● What the exercise asks
Using the passage on TED Talks for business leaders, answer these short questions.
(a) How many TED Talks does the passage call must-watch?
(b) Of which company is Shawn Achor the CEO?
(c) According to the quotation, what percentage of your long-term happiness is predicted by the way your brain processes the world?

● Passage
========================================

But you don’t have to follow suit.

While the current climate may be challenging for growth – causing businesses across South Africa to tread cautiously – business leaders can’t let themselves become uninspired or demotivated by prevailing circumstances or sentiment.

Amidst political and economic turbulence, it’s advisable to elevate your mindset to find creative ways to grow and succeed. These three must-watch TED Talks by some of the world’s leading minds in leadership, psychology and law, can help you develop a different mindset for doing business:

1. The happy secret to better work by Shawn Achor

Who is Shawn Achor?

Shawn Achor is the CEO of Good Think Inc., where he researches and teaches about positive psychology, and the author of The Happiness Advantage. After 12 years of research at Harvard University, he discovered how businesses can increase their employees’ happiness, consequently raising success rates and profits. Making him a firm believer that positive changes ripple into more successful company cultures.

A key takeaway

Positive psychology involves understanding the science of happiness and that our external world is not predictive of our internal level of happiness:

“90% of your long-term happiness is predicted not by the external world, but by the way your brain processes the world. We’re finding it’s not necessarily the reality that shapes us, but the lens through which your brain views the world that shapes your reality. If we can change the lens, not only can we change your happiness, we can change every single educational and business outcome at the same time.”

========================================

● Entries provided
VSc2Tl3Se6 (C2/m)
functional: r2SCAN+rVV10
electrons per atom (filled shells, Tl 6s): 1.8
band centre from the Fermi level (filled shells, Tl 6s): -5.22 eV
electrons per atom (filled shells, Tl 6p): 1.0
electrons per atom (filled shells, Sc 3d): 1.6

========================================

● Exercise response
(a) Three
(b) Good Think Inc.
(c) 90%